→ AIM OF THE EXERCISE
According to the text on V.E. Day celebrations, how did the Daily Mail mark the occasion?

→ READING TEXT
The warm weather last weekend brought out the crowds, of course, with beaches flooded with tourists, although some people were at least willing to enforce social distancing.

Elsewhere the nation was out in force to celebrate V.E. Day, as thousands of households marked the defeat of the Axis with street parties and mass singalongs, of a kind not seen since the last spate of street parties to celebrate the Queen having some sort of birthday or something. I’m not one to kill the mood but there was something almost jingoistic about the furore of national pride, given that it was marked in the Daily Mail as ‘A Victory over Europe’ (possibly a typo, but almost certainly a Freudian Slip) and that in the midst of waving union flags and shouting about taking our country back people seem to have forgotten that it wasn’t a British victory, it was an Allied victory, and that we wouldn’t have won it without the Russians and the Yanks. And I’m really not sure how I feel about marking every sodding anniversary with another blowout, even if this one had to be observed from behind closed doors. I do Remembrance Sunday, because it’s important we mark it somehow, but…well, let’s just say that this wasn’t really about the Second World War, was it? Nonetheless, I accept I am a minority view, and I share my views with people who will understand them, as well as occasionally dumping them on a blog no one reads.

Of course, not all of it went smoothly, as evidenced by this screen grab from Katharine Jenkins’ performance outside Buckingham Palace.

→ STORED DATA
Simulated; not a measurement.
{"formula": "Nb3S4", "space_group": "P6_3/m", "property": "lattice thermal conductivity", "of": {"temperature_K": 300}, "method": {"name": "the phonons' Boltzmann equation with three-phonon, four-phonon and isotope scattering but none by electrons, and wave-like tunnelling between branches, on forces from r²SCAN", "program": "The DFT code, phono3py 4.13 and FourPhonon 1.3, with our own scripts for the force constants", "known_error": "In our test on six metals, against the lattice's part in published calculations that have the electrons' scattering, three came within 15% and three were about 2 to 4 times too high, and four carbides and nitrides that we checked for their high values were 4 to 9 times too high."}, "notes": ["The conductivity is a mean over directions, for the perfect lattice as it is at 0 K, whether or not that survives to this temperature.", "The force constants were fitted to the forces in 86 randomly displaced supercells, without the long-range forces of Born charges, which need a gap.", "In r²SCAN the crystal has no gap, or one of under 0.1 eV. Heat that electrons carry, which is most of a good metal's, is left out, and so is their scattering of phonons. In our test, InAs, InSb and black phosphorus, whose calculated gaps are under 0.1 eV, came within 13% of their measured conductivities. Cu, TiC and θ-TaN came within 15% of the lattice's part in published calculations that have that scattering, but W was 4 times as high. Al was about 2 to 3.5 times as high as published even without it.", "The strongest bonds set the cubic forces' share, which says little of a loosely held atom.", "The carriers' medians are weighted by the heat that each mode carries, and that of the free path needn't be the product of the other two. These medians follow whichever modes still carry the heat, so more scattering can raise them.", "The carriers' speed along a direction is only its part that way, and the figures that name no direction are of the mean.", "Branches are counted from the lowest at each wavevector.", "The phonons' mesh has 425 wavevectors, and a listed mode's share of the heat is that of all its equivalent wavevectors together. The modes nearest Γ also stand for the longer waves that the mesh misses, so their shares, and those of the lowest frequencies, depend on the mesh.", "Tunnelling between branches is in the conductivity, and is left out of the shares of the heat and of the medians. Tunnelling isn't calculated again for any figure in grains, with one isotope or without four-phonon scattering.", "The grains' walls are taken to scatter every phonon.", "The heat capacity and the diffusivity too are the vibrations' alone.", "The supercells' electrons are smeared by 0.2 eV, which weakens any anomaly that comes from the Fermi surface.", "Wavevectors q are in the reciprocal axes of the conventional cell."], "caution": "Some of these results are doubtful; see the notes after them.", "structure": {"cell": {"a": 9.648, "c": 3.385}, "sites": [["Nb", "6h", 0.4852, 0.1117, 0.25], ["S", "2c", "1/3", "2/3", 0.25], ["S", "6h", 0.3461, 0.2882, 0.25]], "relaxed_in": "r²SCAN", "starting_structure": "a calculated one from the Materials Project"}, "values": {"conductivity_W_per_m_K": 8.2, "conductivity_by_axis_W_per_m_K": {"a": 5.3, "b": 5.3, "c": 14}, "isotopically_pure_conductivity_W_per_m_K": 8.3, "conductivity_in_100_nm_grains_W_per_m_K": 5.4, "lattice_thermal_diffusivity_mm2_per_s": 4.4, "isochoric_heat_capacity_MJ_per_m3_K": 1.86, "heat_carriers": {"median_free_path_nm": 41, "median_speed_km_per_s": 2.8, "median_lifetime_ps": 15, "percent_of_heat_capacity_that_carries_half_the_heat": 2.3}, "heat_carriers_along_the_best_direction": {"median_speed_km_per_s": 2.2, "median_lifetime_ps": 13, "percent_of_heat_capacity_that_carries_half_the_heat": 2.4}, "heat_carriers_along_the_worst_direction": {"median_speed_km_per_s": 2.1, "median_lifetime_ps": 20, "percent_of_heat_capacity_that_carries_half_the_heat": 0.47}, "frequency_below_which_heat_is_carried_cm-1": {"50%": 79, "90%": 142}, "percent_of_heat_by_frequency_cm-1": {"0 to 40": 15, "40 to 60": 23, "60 to 80": 13, "80 to 100": 13, "100 to 120": 16, "120 to 140": 9, "140 to 160": 4, "160 to 180": 3, "over 180": 4}, "percent_of_heat_by_branch": {"1": 23, "2": 20, "3": 22, "4": 9, "5": 7, "6": 5, "7 to 42": 13}, "modes_that_carry_the_most_heat": [{"branch": 3, "at": "q = (1/5, 0, 0)", "equivalent_wavevectors": 6, "frequency_cm-1": 42, "speed_km_per_s": 5.0, "lifetime_ps": 38, "percent_of_heat": 4.9}, {"branch": 3, "at": "q = (1/5, 0, 1/17)", "equivalent_wavevectors": 12, "frequency_cm-1": 56, "speed_km_per_s": 5.2, "lifetime_ps": 20, "percent_of_heat": 4.6}, {"branch": 1, "at": "q = (1/5, 0, 1/17)", "equivalent_wavevectors": 12, "frequency_cm-1": 30, "speed_km_per_s": 3.1, "lifetime_ps": 48, "percent_of_heat": 4.0}, {"branch": 2, "at": "q = (1/5, 0, 1/17)", "equivalent_wavevectors": 12, "frequency_cm-1": 32, "speed_km_per_s": 3.2, "lifetime_ps": 34, "percent_of_heat": 2.9}, {"branch": 1, "at": "q = (1/5, 0, 0)", "equivalent_wavevectors": 6, "frequency_cm-1": 24, "speed_km_per_s": 2.8, "lifetime_ps": 52, "percent_of_heat": 2.1}, {"branch": 3, "at": "q = (0, 0, 1/17)", "equivalent_wavevectors": 2, "frequency_cm-1": 32, "speed_km_per_s": 5.7, "lifetime_ps": 53, "percent_of_heat": 2.1}, {"branch": 1, "at": "q = (1/5, 0, 2/17)", "equivalent_wavevectors": 12, "frequency_cm-1": 43, "speed_km_per_s": 3.2, "lifetime_ps": 27, "percent_of_heat": 1.9}, {"branch": 2, "at": "q = (1/5, 0, 0)", "equivalent_wavevectors": 6, "frequency_cm-1": 29, "speed_km_per_s": 3.6, "lifetime_ps": 26, "percent_of_heat": 1.8}], "heat_capacity_weighted_anharmonic_linewidth_percent_of_frequency": 0.74, "cubic_forces_at_classical_thermal_displacements_percent_of_harmonic": 15, "four_phonon_percent_of_heat_carrying_phonons_scattering": 3, "tunnelling_percent_of_conductivity": 2}, "ground_state": {"method": "r²SCAN", "program": "dft", "energy_above_hull_meV_per_atom": 0, "magnetic_order": "none"}, "notes_on_the_results": {"notes": ["Its phonons live so long that scattering by electrons, which is left out, may well dominate. So the conductivity may be several times too high, and fall too fast with temperature.", "The conductivity would be 3% higher without four-phonon scattering, and 1% lower in the relaxation-time approximation.", "Our own correction for the longest sound waves, which phono3py's mesh samples poorly, gives 10% of the conductivity.", "A separate calculation of its harmonic spectrum, by frozen waves, found no imaginary mode at its own wavevectors."]}, "run_times": {"this_property": ["Drawing of randomly displaced supercells: 2 s on 4 vCPUs (Intel Xeon).", "r²SCAN single point, 90 runs: from 15 s (42 atoms, 24 k-points) to 2.1 min (70 atoms, 32 k-points) on 16 vCPUs, summing to 86 min.", "phono3py and FourPhonon, phonon Boltzmann transport with three-phonon scattering and randomly sampled four-phonon processes, after a fit of force constants to given forces (14 atoms, 425 three-phonon q-points): 1.8 min on 16 vCPUs (Intel Xeon).", "Together these used 24 vCPU-hours."]}}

→ SOLVED EXERCISE
As "A Victory over Europe".